- [EXERCISE AIM]: For this exercise, the reply is the listing below, reproduced exactly.

- [DATA EXTRACT]:
= = = = =
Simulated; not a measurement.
{"formula": "RbClO3", "space_group": "R3m", "property": "relaxed structure and ground state", "method": {"name": "rev-vdW-DF2", "program": "VASP 6.6.1", "in_general": "The crystal is relaxed with density functional theory in VASP, a plane-wave PAW code, using rev-vdW-DF2, a nonlocal van der Waals functional, with spin. DFT starts from a learned potential's guess (PET-MAD or PET-OMat) where that lies near the starting structure, and from the starting structure too where the guess goes far. A few collinear magnetic orders are tried wherever a moment survives, and the relaxation keeps the starting symmetry unless such an order lowers it. All this is at 0 K, for perfectly ordered crystals, without zero-point energy, spin–orbit coupling or a Hubbard U. VASP gives the energies, forces and stresses, and our own optimiser moves the atoms and the cell, with the stress corrected for the finite cutoff."}, "values": {"volume_Å3_per_atom": 17.2, "density_g_per_cm3": 3.26, "formation_energy_eV_per_atom": -0.838, "band_gap_eV": 5.04, "least_direct_gap_eV": 5.04, "magnetic_order": "none"}, "structure": {"cell": {"a": 6.054, "c": 8.129}, "sites": [["Rb", "3a", 0, 0, 0], ["Cl", "3a", 0, 0, 0.4657], ["O", "9b", 0.1335, 0.8665, 0.3943]], "relaxed_in": "rev-vdW-DF2", "starting_structure": "a measured one from the Crystallography Open Database", "before_relaxation": {"space_group": "R3m", "cell": {"a": 6.092, "c": 8.173}, "sites": [["Rb", "3a", 0, 0, 0], ["Cl", "3a", 0, 0, 0.4668], ["O", "9b", 0.1296, 0.8704, 0.3981]]}}, "measured": ["Measured at an unlisted temperature: a = 6.092 Å and c = 8.173 Å (Brunton, Materials Research Bulletin 8, 791, 1973; COD 1524107). The relaxed volume is 1.8% smaller. In the measured cell, the relaxed fractional coordinates put every atom within 0.05 Å of its measured place. One Cl atom's 3 nearest O in the measured crystal lie at a mean of 1.48 Å, and in the relaxed one the same atoms lie at a mean of 1.52 Å. Either the calculation or the measurement may be at fault, since published coordinates are often much less sure than the cell."], "notes_on_the_results": {"notes": ["Relaxed RbClO₃: space group R3m, 5 atoms in the primitive cell, 17.20 Å³ per atom, 3.26 g/cm³", "Neighbours: Rb has 12 O (3 at 3.05, 6 at 3.09 and 3 at 3.50 Å) [distorted RbO₁₂ cuboctahedron]. Cl has 3 O at 1.52 Å. O has 1 Cl at 1.52 Å and 4 Rb (1 at 3.05, 2 at 3.09 and 1 at 3.50 Å). The shortest Rb–Cl distance is 3.66 Å.", "Formation energy: −0.838 eV per atom, from bcc Rb (space group Im-3m), Cl₂ molecules and O₂ molecules.", "Magnetism: no moments survive from a start with parallel spins.", "Band gap (rev-vdW-DF2): 5.04 eV, direct, at the zone-boundary point k = (0, 0, 1.5). Here k is in the reciprocal axes of the conventional cell."]}, "run_times": {"this_calculation": ["VASP, rev-vdW-DF2 single point, 2 runs (5 atoms): 15 s (54 k-points, spin-polarised, light settings) and 26 s (256 k-points) on 16 vCPUs (Intel Xeon).", "The learned potential PET-OMat, finite-difference Hessian to precondition DFT's relaxation (5 atoms): 12 s on 4 vCPUs (Intel Xeon).", "VASP, rev-vdW-DF2 relaxation (5 atoms, 54 k-points, 3 steps): 41 s on 16 vCPUs (Intel Xeon).", "VASP, rev-vdW-DF2 single point with band energies (5 atoms, 108 k-points, bands at 103 k-points): 35 s on 16 vCPUs (Intel Xeon).", "Together these used 32 vCPU-minutes."]}}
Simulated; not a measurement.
{"formula": "Sc3SnC", "space_group": "Pm-3m", "property": "surface energy and work function", "of": {"face": "(1 0 0)", "terminations": ["ScSn, with Sc2C at 2.26 Å beneath it as cut", "Sc2C, with ScSn at 2.26 Å beneath it as cut"]}, "method": {"name": "r²SCAN on a slab", "program": "dft", "known_error": "In our r²SCAN tests, work functions were 0.2 eV too low on average and up to 0.7 (37 faces of 16 crystals), and five elements' mean surface energies within 21% of measurement; compounds' are untested."}, "notes": ["The surface stress is rough: in our test on one face of a metal, it went from 0.8 to 1.9 N/m with the mesh and the thickness.", "The cut breaks 19.6 Sc–Sc (3.20 Å), 19.6 Sc–Sn (3.20 Å) and 4.9 Sc–C (2.26 Å) bonds per nm², for the two new faces together.", "The slab's two sides differ, so its energy and stress are their means, and any pair of numbers is in the order of the terminations.", "The slab is bare and stoichiometric. A learned potential (PET-OMat) chose its cut and starting positions, from which r²SCAN relaxed it, with its middle held. A reconstruction may have been missed, and no other thickness was tried.", "The values leave out spin–orbit coupling."], "structure": {"cell": {"a": 4.523}, "sites": [["Sc", "3c", 0, 0.5, 0.5], ["Sn", "1a", 0, 0, 0], ["C", "1b", 0.5, 0.5, 0.5]], "relaxed_in": "r²SCAN", "starting_structure": "a calculated one from the Materials Project", "slab": {"atoms": 15, "thickness_A": 13.6, "surface_cell": {"a": 4.52, "b": 4.52, "gamma": 90.0}}}, "values": {"mean_surface_energy_J_per_m2": 1.37, "work_function_eV": [3.49, 3.51], "mean_tensile_surface_stress_averaged_over_directions_N_per_m": 1.9, "outer_atoms_move_out_from_slab_middle_A": [{"Sc": -0.03, "Sn": -0.11}, {"Sc": 0.06, "C": -0.05}]}, "ground_state": {"method": "r²SCAN", "program": "dft", "energy_above_hull_meV_per_atom": 0, "magnetic_order": "none"}, "run_times": {"this_property": ["The learned potential PET-OMat, first guess at the structure, which DFT may not use (5 atoms): 9 s on 4 vCPUs (AMD EPYC).", "The learned potential PET-OMat, screening and relaxations of candidate slabs, 3 runs (at most 112 atoms): from 26 s (1 face) to 79 s (7 faces) on 16 vCPUs (AMD EPYC), summing to 2.3 min.", "r²SCAN relaxation in a fixed cell, 5 runs (cell with vacuum): from 13 s (15 atoms, 64 k-points, 4 steps) to 1.8 min (60 atoms, 24 k-points, 6 steps) on 16 vCPUs (AMD EPYC), summing to 4.6 min.", "r²SCAN single point, 4 runs: from 15 s (5 atoms, 2,160 k-points) to 36 s (15 atoms, 144 k-points, cell with vacuum) on 4 vCPUs (AMD EPYC), summing to 1.9 min.", "r²SCAN single point, 5 runs: from 35 s (10 atoms, 1,125 k-points) to 91 s (60 atoms, 45 k-points, cell with vacuum) on 16 vCPUs (AMD EPYC), summing to 4.3 min.", "Together these used 3.1 vCPU-hours.", "These runs were for 5 cuts of its faces together."]}}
= = = = =
- [EXPECTED ANSWER]:
Simulated; not a measurement.
{"formula": "RbClO3", "space_group": "R3m", "property": "relaxed structure and ground state", "method": {"name": "rev-vdW-DF2", "program": "VASP 6.6.1", "in_general": "The crystal is relaxed with density functional theory in VASP, a plane-wave PAW code, using rev-vdW-DF2, a nonlocal van der Waals functional, with spin. DFT starts from a learned potential's guess (PET-MAD or PET-OMat) where that lies near the starting structure, and from the starting structure too where the guess goes far. A few collinear magnetic orders are tried wherever a moment survives, and the relaxation keeps the starting symmetry unless such an order lowers it. All this is at 0 K, for perfectly ordered crystals, without zero-point energy, spin–orbit coupling or a Hubbard U. VASP gives the energies, forces and stresses, and our own optimiser moves the atoms and the cell, with the stress corrected for the finite cutoff."}, "values": {"volume_Å3_per_atom": 17.2, "density_g_per_cm3": 3.26, "formation_energy_eV_per_atom": -0.838, "band_gap_eV": 5.04, "least_direct_gap_eV": 5.04, "magnetic_order": "none"}, "structure": {"cell": {"a": 6.054, "c": 8.129}, "sites": [["Rb", "3a", 0, 0, 0], ["Cl", "3a", 0, 0, 0.4657], ["O", "9b", 0.1335, 0.8665, 0.3943]], "relaxed_in": "rev-vdW-DF2", "starting_structure": "a measured one from the Crystallography Open Database", "before_relaxation": {"space_group": "R3m", "cell": {"a": 6.092, "c": 8.173}, "sites": [["Rb", "3a", 0, 0, 0], ["Cl", "3a", 0, 0, 0.4668], ["O", "9b", 0.1296, 0.8704, 0.3981]]}}, "measured": ["Measured at an unlisted temperature: a = 6.092 Å and c = 8.173 Å (Brunton, Materials Research Bulletin 8, 791, 1973; COD 1524107). The relaxed volume is 1.8% smaller. In the measured cell, the relaxed fractional coordinates put every atom within 0.05 Å of its measured place. One Cl atom's 3 nearest O in the measured crystal lie at a mean of 1.48 Å, and in the relaxed one the same atoms lie at a mean of 1.52 Å. Either the calculation or the measurement may be at fault, since published coordinates are often much less sure than the cell."], "notes_on_the_results": {"notes": ["Relaxed RbClO₃: space group R3m, 5 atoms in the primitive cell, 17.20 Å³ per atom, 3.26 g/cm³", "Neighbours: Rb has 12 O (3 at 3.05, 6 at 3.09 and 3 at 3.50 Å) [distorted RbO₁₂ cuboctahedron]. Cl has 3 O at 1.52 Å. O has 1 Cl at 1.52 Å and 4 Rb (1 at 3.05, 2 at 3.09 and 1 at 3.50 Å). The shortest Rb–Cl distance is 3.66 Å.", "Formation energy: −0.838 eV per atom, from bcc Rb (space group Im-3m), Cl₂ molecules and O₂ molecules.", "Magnetism: no moments survive from a start with parallel spins.", "Band gap (rev-vdW-DF2): 5.04 eV, direct, at the zone-boundary point k = (0, 0, 1.5). Here k is in the reciprocal axes of the conventional cell."]}, "run_times": {"this_calculation": ["VASP, rev-vdW-DF2 single point, 2 runs (5 atoms): 15 s (54 k-points, spin-polarised, light settings) and 26 s (256 k-points) on 16 vCPUs (Intel Xeon).", "The learned potential PET-OMat, finite-difference Hessian to precondition DFT's relaxation (5 atoms): 12 s on 4 vCPUs (Intel Xeon).", "VASP, rev-vdW-DF2 relaxation (5 atoms, 54 k-points, 3 steps): 41 s on 16 vCPUs (Intel Xeon).", "VASP, rev-vdW-DF2 single point with band energies (5 atoms, 108 k-points, bands at 103 k-points): 35 s on 16 vCPUs (Intel Xeon).", "Together these used 32 vCPU-minutes."]}}
Simulated; not a measurement.
{"formula": "Sc3SnC", "space_group": "Pm-3m", "property": "surface energy and work function", "of": {"face": "(1 0 0)", "terminations": ["ScSn, with Sc2C at 2.26 Å beneath it as cut", "Sc2C, with ScSn at 2.26 Å beneath it as cut"]}, "method": {"name": "r²SCAN on a slab", "program": "dft", "known_error": "In our r²SCAN tests, work functions were 0.2 eV too low on average and up to 0.7 (37 faces of 16 crystals), and five elements' mean surface energies within 21% of measurement; compounds' are untested."}, "notes": ["The surface stress is rough: in our test on one face of a metal, it went from 0.8 to 1.9 N/m with the mesh and the thickness.", "The cut breaks 19.6 Sc–Sc (3.20 Å), 19.6 Sc–Sn (3.20 Å) and 4.9 Sc–C (2.26 Å) bonds per nm², for the two new faces together.", "The slab's two sides differ, so its energy and stress are their means, and any pair of numbers is in the order of the terminations.", "The slab is bare and stoichiometric. A learned potential (PET-OMat) chose its cut and starting positions, from which r²SCAN relaxed it, with its middle held. A reconstruction may have been missed, and no other thickness was tried.", "The values leave out spin–orbit coupling."], "structure": {"cell": {"a": 4.523}, "sites": [["Sc", "3c", 0, 0.5, 0.5], ["Sn", "1a", 0, 0, 0], ["C", "1b", 0.5, 0.5, 0.5]], "relaxed_in": "r²SCAN", "starting_structure": "a calculated one from the Materials Project", "slab": {"atoms": 15, "thickness_A": 13.6, "surface_cell": {"a": 4.52, "b": 4.52, "gamma": 90.0}}}, "values": {"mean_surface_energy_J_per_m2": 1.37, "work_function_eV": [3.49, 3.51], "mean_tensile_surface_stress_averaged_over_directions_N_per_m": 1.9, "outer_atoms_move_out_from_slab_middle_A": [{"Sc": -0.03, "Sn": -0.11}, {"Sc": 0.06, "C": -0.05}]}, "ground_state": {"method": "r²SCAN", "program": "dft", "energy_above_hull_meV_per_atom": 0, "magnetic_order": "none"}, "run_times": {"this_property": ["The learned potential PET-OMat, first guess at the structure, which DFT may not use (5 atoms): 9 s on 4 vCPUs (AMD EPYC).", "The learned potential PET-OMat, screening and relaxations of candidate slabs, 3 runs (at most 112 atoms): from 26 s (1 face) to 79 s (7 faces) on 16 vCPUs (AMD EPYC), summing to 2.3 min.", "r²SCAN relaxation in a fixed cell, 5 runs (cell with vacuum): from 13 s (15 atoms, 64 k-points, 4 steps) to 1.8 min (60 atoms, 24 k-points, 6 steps) on 16 vCPUs (AMD EPYC), summing to 4.6 min.", "r²SCAN single point, 4 runs: from 15 s (5 atoms, 2,160 k-points) to 36 s (15 atoms, 144 k-points, cell with vacuum) on 4 vCPUs (AMD EPYC), summing to 1.9 min.", "r²SCAN single point, 5 runs: from 35 s (10 atoms, 1,125 k-points) to 91 s (60 atoms, 45 k-points, cell with vacuum) on 16 vCPUs (AMD EPYC), summing to 4.3 min.", "Together these used 3.1 vCPU-hours.", "These runs were for 5 cuts of its faces together."]}}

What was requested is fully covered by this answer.